Advisory Group Meeting

The AG has met twice since our last newsletter. I missed the meeting at Mckenzie Falls and Zumsteins, but was able to attend the December meeting. (Quick summary: the green (middle) Zumsteins cottage will be well restored, with the western (blue) cottage partially demolished and managed as a ruin. The eastern (orange) cottage has had a protective, replica roof installed. The next state election may have some focus on McKenzie Falls options, particularly the carparking area.)

In December Mike caught us up to date with the dilemmas surrounding what to do with the Brush Tail rock wallabies, particularly in view of the fact that the male is about to begin breeding with his own daughters. DELWP have commissioned a review by Dr Graeme Coulson to be completed in April. The AG preferred option was rather than intervening by removing the older male and disrupting the existing colony, investigate introducing another small family group as a satellite population, with a different male, a reasonable distance away from the current group, and then over time individuals will meet. The AG was concerned that the future of the Moora Moora release site remains uncertain until the review is completed.

Mike also updated us on testing six different sallow wattle treatments, from handpulling, whippersnipping, machine mulching, and chemical spraying.
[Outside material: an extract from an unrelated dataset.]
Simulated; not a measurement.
{"formula": "NaCaBr3", "space_group": "R-3", "property": "Bader charges", "method": {"name": "r²SCAN+rVV10, with Bader's analysis of the density", "program": "our DFT code", "known_error": "In our tests on over 100 crystals, our DFT code's and VASP's mean charges of an element differed by 0.01 e in the median, and by about 0.3 e at most, in perchlorates, where our DFT code's match a calculation with all the electrons."}, "notes": ["A Bader charge is not an oxidation state: in a salt it's usually smaller, and in an alloy it also counts how the atoms share the space.", "Our own script averages the atoms' charges, and gives any maximum of the density on a bond between two like atoms of a non-metal or metalloid to those atoms.", "The remaining notes are on the crystal's structure and ground state.", "The gap of a halide in r²SCAN+rVV10 is typically 25 to 35% too narrow, by our tests."], "structure": {"cell": {"a": 7.301, "c": 19.821}, "sites": [["Na", "6c", 0, 0, 0.1486], ["Ca", "6c", 0, 0, 0.3434], ["Br", "18f", 0.0105, 0.314, 0.2505]], "relaxed_in": "r²SCAN+rVV10", "starting_structure": "a calculated one, made by putting other elements into a structure from the Materials Project or the Crystallography Open Database and relaxing it with the learned potential PET-OMat"}, "values": {"mean_charges_e": {"Na": 0.88, "Ca": 1.56, "Br": -0.81}, "mean_basin_volumes_Å3": {"Na": 9.8, "Ca": 13.7, "Br": 42.4}}, "ground_state": {"method": "r²SCAN+rVV10", "program": "our DFT code", "energy_above_hull_meV_per_atom": 6, "magnetic_order": "none"}, "run_times": {"this_property": ["Our DFT code, r²SCAN+rVV10 single point with Bader charges (10 atoms, 5×5×5 k-mesh): 29 s on 4 vCPUs (Intel Xeon)."]}}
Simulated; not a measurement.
{"formula": "Ag2O3", "space_group": "Fdd2", "property": "point defect", "of": {"defect": "O vacancy", "site": ["O", "16b", 0.0173, 0.3323, 0.1199]}, "method": {"name": "DD-RSH-CAM supercell at one k-point, with the atoms held where r²SCAN left them after a search in PBEsol, and corrected for its size", "program": "VASP 6.6.1, with our DFT code for the band gap and the permittivities, and pydefect 0.10.1 for the correction", "known_error": "Seven anion vacancies' levels were 0.2 eV from measured ones on average."}, "notes": ["Only the nearest neighbours are listed, so longer bonds may be left out.", "In our tests on nine oxides of Zn, Cd or main-group metals, DD-RSH-CAM's gap was always wider than the measured one, by 0.7 eV on average. So this gap may be too wide, and levels may lie nearer one edge or both than is given.", "The remaining notes are on the crystal's structure and ground state.", "In our tests on oxides and fluorides of Cu or Ag that is beyond divalent, the gap in r²SCAN was typically 45 to 65% narrower than HSE06's, which may itself be too wide."], "caution": "Some of these results are doubtful; see the notes after them.", "structure": {"cell": {"a": 10.495, "b": 12.902, "c": 3.695}, "sites": [["Ag", "16b", 0.1175, 0.2035, 0], ["O", "8a", 0, 0, 0.0864], ["O", "16b", 0.0173, 0.3323, 0.1199]], "relaxed_in": "r²SCAN", "starting_structure": "a measured one from the Crystallography Open Database"}, "values": {"host_band_gap_eV": 1.94, "stable_charges": null, "transition_levels": [{"charges": "+2/+1", "above_valence_band_eV": 0.74, "below_conduction_band_eV": 1.19}]}, "ground_state": {"method": "r²SCAN", "program": "our DFT code", "energy_above_hull_meV_per_atom": 86, "magnetic_order": "none"}, "notes_on_the_results": {"notes": ["Charges from +2 to −2 were calculated, in a supercell of 80 atoms whose images lie 10.5 Å apart. There, at one mean-value k-point, away from Γ, VASP relaxed 13 defect structures with PBEsol, and then, with r²SCAN, the best at each charge that the defect held. A relaxation stops, often at its first step in the second functional, once it is predicted to gain under 4 meV more in the first or 8 meV in the second, and that gain is counted. One that runs out of steps may have up to 50 meV left. The size correction (after Kumagai and Oba) uses a static permittivity of 9.2 to 15.6 by axis. Of two sites it is on the one that is lowest at a charge of +2, by 0.41 eV in PBEsol. Its other charges were started only there, and on another site its levels may differ.", "VASP then ran DD-RSH-CAM on five of the defect's structures and on the perfect cell, with the atoms held. Those are the states that were stable in r²SCAN or might become so, and the hybrid hasn't tested any other charge. The valence-band top is the perfect cell's highest level, moved by r²SCAN's step from its k-point to the true top, and the gap of 1.9 eV is DD-RSH-CAM's by our DFT code. DD-RSH-CAM's share of exact exchange falls from 100% at short range to 9% at long range, which is the inverse of the crystal's electronic permittivity, and is half way between at 0.3 Å.", "A charge of −1 isn't counted, since its last carriers are probably the band's own, which only so small a cell holds near the defect.", "As the Fermi level rises through the gap, the defect's charge seems to go from +2 to +1, then −1. (+2/+1) lies 0.74 eV above the valence-band top and 1.19 eV below the conduction-band bottom. (+1/−1) isn't settled: at a charge of 0, a further electron may well be held like the one before it, but this method can't show by how much. Whatever that state's energy, the charges +1 and −1 cross 1.73 eV above the valence-band top and 0.20 eV below the conduction-band bottom, so the donor level is at least that deep. The charge of −1 may not be stable at all, since the state at a charge of 0 may lie lower.", "Counting from the valence-band top, the study from r²SCAN's energies, in HSE06's gap of 1.8 eV, has (+2/+1) at 0.90 eV; (+1/0) not settled. That puts (+2/+1) 0.85 eV below HSE06's conduction-band bottom.", "At a charge of +2, one Ag atom nearby moves 1.0 Å, and then has 4 O at 1.99 to 2.05 Å, while one other Ag atom moves 0.7 Å. At a charge of +1, with one unpaired electron and 67% of the atoms' spin on one Ag and two O, one Ag atom nearby moves 1.0 Å, and then has 4 O at 1.98 to 2.05 Å, while one other Ag atom moves 1.0 Å. At a charge of −1, with one unpaired electron and 59% of the atoms' spin on three O and three Ag, its 3 nearest Ag (at first 2.02 to 2.05 Å away) move by up to 0.3 Å outwards and 0.2 Å inwards.", "At a charge of +1, DD-RSH-CAM leaves a force of 1.0 eV/Å, net of any in the perfect cell, on an atom, so that state might gain up to some tenths of an eV by relaxing. At a charge of −1 a carrier has a wide orbital, which in so small a cell gains up to 0.16 eV too much by exchange with itself, so it may be bound that much less.", "These further numbers aren't settled. By DD-RSH-CAM's own states, at +2, +1, 0, −1 and −2, (+1/0) lies 0.17 eV inside the conduction band."]}, "run_times": {"this_property": ["Our DFT code, r²SCAN DFPT permittivity and Born charges with their ground state (10 atoms, 192 k-points, further k-points of its own for the field's response): 16 s on 16 vCPUs (AMD EPYC).", "Our DFT code, RPA@r²SCAN dielectric matrix at one q-point with its ground state (10 atoms, 3 k-points, 1,123 empty bands, 150 eV screening cutoff): 14 s on 16 vCPUs (AMD EPYC).", "Our DFT code, DD-RSH-CAM single point (10 atoms, 192 k-points): 67 s on 16 vCPUs (AMD EPYC).", "Our DFT code, DD-RSH-CAM's screened stand-in single point with band energies (10 atoms, 192 k-points, bands at 5 k-points): 2.1 min on 16 vCPUs (AMD EPYC).", "Our DFT code, r²SCAN single point (10 atoms, 81 k-points): 11 s on 4 vCPUs (AMD EPYC).", "Our DFT code, HSE06 single point with band energies (10 atoms, 192 k-points, bands at 5 k-points): 1.9 min on 16 vCPUs (AMD EPYC).", "Our DFT code, r²SCAN single point with band energies (10 atoms, 192 k-points, bands at 4 k-points): 13 s on 4 vCPUs (AMD EPYC).", "Our DFT code, r²SCAN DFPT Γ-point phonons, permittivity and Born charges with their ground state (10 atoms, 192 k-points, further k-points of its own for the field's response): 2.8 min on 4 vCPUs (Intel Xeon Platinum 8488C).", "pydefect, finite-size charge corrections, 18 runs: 2 to 3 s each on 4 vCPUs, summing to 40 s.", "Its runs, timed or not, include those on the perfect crystal, and the semilocal search for the defect's structures."]}}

The research results indicate hand pulling as the most environmentally sensitive but the highest cost as it requires repeated treatments in subsequent years, whereas chemical spraying was the lowest cost but highest environmental impact to non-target flora species. The best outcome appears to be mechanical mulching. Although it has a higher up-front costs, it appears to have lasting effects at reducing sallow wattle with minimal off-target impacts to desirable native vegetation

We also had updates on the Peaks trail. So far the onground work is still focused on upgrading existing tracks while cultural heritage and vegetation removal issues and permits for new construction are very slow. But what has been built is of very high quality.

Feral cats was another topic we discussed. However the same afternoon we learnt that there was the good news Mike has already written about, so we took no action after all.